*Given passage*
%%
Steve and John: "spouses for life" Print E-mail

By Pat Keeble
Editor, Contra Costa Insider

 

I've known Steve Weir since he was a kid, or at least since he was the youngest person ever appointed to a vacancy as a director of the Contra Costa Water District. That was around 30 years ago when he was in his 20s. A political junkie who worked for a time for then-state Sen. Dan Boatwright of Concord, he went from the water board to being a Concord city councilman and mayor.
 
It was always pleasant to see him but I often had the feeling he wasn't a happy person. Even in his successes, there seemed to be little inner joy.
 
Few of us knew then he was hiding the fact he was gay. But somewhere along the line he met John Hemm in San Francisco. It was nine years before they became "an item".
 
Weir says he knew then that he couldn't stay in the closet, regardless of the effect on his life as a public servant. John started accompanying him to various events. John's effervescence and vivaciousness quickly endeared him to Steven's friends. And the difference in Steve was remarkable. His smiles were more genuine. He was enjoying life.
 
By then he had been first appointed and then elected as Contra Costa County's Clerk-Recorder. Ironically, that included being in charge of the county's civil marriage division -- seeing to the handing out of marriage licenses and, when asked, arranging marriage ceremonies.
 
When San Francisco started marrying gay and lesbian couples, I asked Steve if he and John, Concord residents, were going to go over the Bay and tie the knot.
 
No way, he said. They wouldn't get married until he could stand in his own office in Martinez to participate in the service he offered to so many but which was denied to him and John.
 
So it was particularly pleasing Tuesday to be present when that happened. With his chief deputy recorder, Barbara Chambers, happily officiating, and about 200 friends, relatives, co-workers and just plain supporters of civil rights, they said their "I do's." As Chambers pronounced them "spouses for life," a huge roar of approval went up from the crowd.
 
The day was slightly dented by the appearance of members of the Kansas traveling hate-monger group that pickets such marriages, as well as the occasional funeral of a soldier killed in Iraq, as they did in Santa Rosa last week. (They wanted to make it known that such deaths are their god's retribution for the nation's "evil ways.")
%%
*Questions to answer*
a: For each statement, answer yes or no as to whether it agrees with the article about Steve and John, and quote the words that decide it: (i) Steve and John became "an item" as soon as they met. (ii) Barbara Chambers officiated when the two said their "I do's." (iii) Weir was elected Clerk-Recorder without having been appointed to the post first.
b: List every person whose first name and surname both appear together in the article about Steve and John, counting its byline.

*Material supplied*
%%
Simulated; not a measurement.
{"formula": "MgTaN2", "space_group": "P4/mmm", "property": "plasma frequency and Fermi velocity", "method": {"name": "r²SCAN", "program": "The DFT code and BoltzTraP2 26.3.1", "known_error": "In our tests on 28 metals, its plasma frequencies missed the measured ones by 13% in the median and were mostly too high, most of all in the magnets Fe and FeSn, at 1.7 and 2.6 times the measured."}, "notes": ["BoltzTraP2 interpolated the bands from 432 irreducible k-points. The sums over the Fermi surface are at 300 K, without spin–orbit coupling. The plasma frequency is Drude's, unscreened. All electrons are taken to have one mean free path λ, which isn't calculated. Correlations that make electrons heavier are left out."], "values": {"plasma_frequency_eV": 6.75, "rms_fermi_velocity_1e5_m_per_s": 10.2, "resistivity_times_mean_free_path_1e-16_ohm_m2": 11.2, "lowest_plasma_frequency_eV": 6.52, "highest_plasma_frequency_eV": 6.86, "resistivity_times_mean_free_path_along_best_axis_1e-16_ohm_m2": 11.0, "resistivity_times_mean_free_path_along_worst_axis_1e-16_ohm_m2": 11.6}, "structure": {"cell": {"a": 3.085, "c": 4.26}, "sites": [["Mg", "1a", 0, 0, 0], ["Ta", "1d", 0.5, 0.5, 0.5], ["N", "1b", 0, 0, 0.5], ["N", "1c", 0.5, 0.5, 0]], "relaxed_in": "r²SCAN", "starting_structure": "a calculated one from the Alexandria database"}, "ground_state": {"method": "r²SCAN", "program": "dft", "energy_above_hull_meV_per_atom": 95, "magnetic_order": "none"}, "notes_on_the_results": {"notes": ["The plasma frequency is 6.86 eV in the ab plane and 6.52 along c, with a root mean square of 6.75. On their own k-mesh, these sums have 0.17 states per eV and atom at the Fermi level.", "The resistivity times λ is 11.0 × 10⁻¹⁶ Ω m² in the ab plane and 11.6 along c, with a harmonic mean of 11.2.", "The remaining notes are on the crystal's structure and ground state.", "Another structure of this formula, one from the Materials Project in space group I4_1/amd, lies 23 meV per atom below the crystal."]}, "run_times": {"this_property": ["r²SCAN single point with band energies, 3 runs (4 atoms, 1,134 k-points): from 6 s (bands at 168 k-points) to 8 s (bands at 432 k-points) on 4 vCPUs (AMD EPYC), summing to 21 s.", "BoltzTraP2, band interpolation and Boltzmann transport, 2 runs (4 atoms, 2 bands): 5 s (168 irreducible k-points) and 5 s (432 irreducible k-points) on 4 vCPUs (AMD EPYC).", "Together these used 2.1 vCPU-minutes."]}}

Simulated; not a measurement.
{"formula": "Cs3NbTeS3", "space_group": "R3m", "property": "band gap", "method": {"name": "HSE06, without phonons or spin–orbit coupling, but for the values that name the coupling", "program": "dft", "known_error": "In our tests on 150 semiconductors to which it gave 1 to 4 eV, HSE06 missed the measured gap by 0.3 eV on average, and was up to about 1 eV too narrow in ionic ones."}, "notes": ["The change that spin–orbit coupling makes to the gap is from HSE06 made self-consistent with it.", "In our tests on 16 gaps under 4 eV, HSE06 with the coupling was 0.2 eV narrower than measured on average, and it can be 1 eV narrower in an ionic crystal.", "Coordinates of k are in the reciprocal axes of the conventional cell."], "structure": {"cell": {"a": 11.181, "c": 8.512}, "sites": [["Cs", "9b", 0.1437, 0.8563, 0], ["Nb", "3a", 0, 0, 0.6184], ["Te", "3a", 0, 0, 0.3032], ["S", "9b", 0.2234, 0.7766, 0.3762]], "relaxed_in": "r²SCAN+rVV10", "starting_structure": "a calculated one from the Open Quantum Materials Database"}, "values": {"band_gap_eV": 3.07, "gap_type": "indirect, but nearly direct", "valence_top_at": "Γ", "conduction_bottom_at": "zone-boundary point k = (0, 1, 0.5)", "least_direct_gap_eV": 3.09, "least_direct_gap_at": "zone-boundary point k = (0, 1, 0.5)", "band_gap_with_spin_orbit_eV": 2.91, "gap_type_with_spin_orbit": "direct, or nearly so", "least_direct_gap_with_spin_orbit_eV": 2.91}, "ground_state": {"method": "r²SCAN+rVV10", "program": "dft", "energy_above_hull_meV_per_atom": 53, "band_gap_eV": 2.53, "band_gap_with_spin_orbit_eV": 2.38, "magnetic_order": "none"}, "run_times": {"this_property": ["HSE06 single point with band energies, 2 runs (8 atoms): 17 s (28 k-points, bands at 3 k-points) and 17 s (3×3×3 k-mesh, bands at 2 k-points) on 16 vCPUs (Intel Xeon).", "HSE06+SOC single point with band energies (8 atoms, 3×3×3 k-mesh, bands at 2 k-points): 91 s on 16 vCPUs (Intel Xeon).", "Together these used 33 vCPU-minutes."]}}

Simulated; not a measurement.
{"formula": "VCo3", "space_group": "Pm-3m", "property": "magnetic ground state among collinear orders", "method": {"name": "r²SCAN", "program": "dft", "known_error": "On metals of V to Ni other than oxides and halides in our tests, it told rightly whether a magnet has a net moment or is an antiferromagnet in 82 of 96, made strong magnets' net moments 14% too large on average, and gave moments to 13 of 22 that have no magnetic order."}, "notes": ["The moments are spins alone, and a site's is that within a sphere whose radius is about 0.4 of its atom's shortest bond.", "Moments that are too large can reverse the polarisation's sign, as they do in iron.", "r²SCAN puts the magnetic metals Cr, Fe and Co too low in energy beside many of their compounds, so one that has been made can seem unstable, most of all where that element is among its competing phases.", "In our tests r²SCAN made most magnetic metals' net moments too large, a few by over half. A weak moment can be several times too large, and even a large one may not be real."], "caution": "Some of these results are doubtful; see the notes after them.", "values": {"magnetic_order": "ferrimagnetic", "kind_of_order_is_decided_in_this_method": true, "net_moment_μB_per_formula_unit": 1.84, "magnetisation_T": 0.5, "site_moments_μB": {"V": -1.11, "Co": 1.13}, "spin_polarisation_at_fermi_level_percent": -93, "list_of_orders": [{"order": "the ground state's order (spins opposed in all of the Co–V pairs at 2.48 Å and none of the Co–Co pairs at 2.48 Å)", "energy_meV_per_magnetic_atom": 0}, {"order": "spins opposed in 1/3 of the Co–Co pairs at 2.48 Å (no moment on V and 0.8 μB on Co)", "energy_meV_per_magnetic_atom": 48}, {"order": "spins opposed in 2/3 of the Co–Co pairs at 2.48 Å (no moment on V and 0.6 μB on Co)", "energy_meV_per_magnetic_atom": 52}]}, "structure": {"cell": {"a": 3.512}, "sites": [["V", "1a", 0, 0, 0], ["Co", "3c", 0, 0.5, 0.5]], "relaxed_in": "r²SCAN", "starting_structure": "a calculated one from the Open Quantum Materials Database"}, "ground_state": {"method": "r²SCAN", "program": "dft", "energy_above_hull_meV_per_atom": 42}, "notes_on_the_results": {"notes": ["By their coarse meshes of k-points, the list's energies can be several meV off.", "The polarisation is averaged over about 0.1 eV, and is negative since it favours the minority spin.", "Another structure of this formula, one from the Materials Project in space group P6_3/mmc, lies 7 meV per atom below the crystal.", "Spins are opposed in all of the Co–V pairs at 2.48 Å and in none of the Co–Co pairs at 3.51 Å.", "This is the lowest state found from ten collinear starts. The list's distances and energies, per V or Co atom, are from rougher runs with fewer k-points, on the structure relaxed from parallel spins. Some spins of a parallel start turned over by themselves, so there is no relaxed parallel state to compare with. The list leaves out the state without moments, which lies at +54."]}}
%%
*Answer section*
a:
(i) No: "It was nine years before they became "an item"."
(ii) Yes: "With his chief deputy recorder, Barbara Chambers, happily officiating"
(iii) No: "he had been first appointed and then elected as Contra Costa County's Clerk-Recorder"

b:
- Pat Keeble
- Steve Weir
- Dan Boatwright
- John Hemm
- Barbara Chambers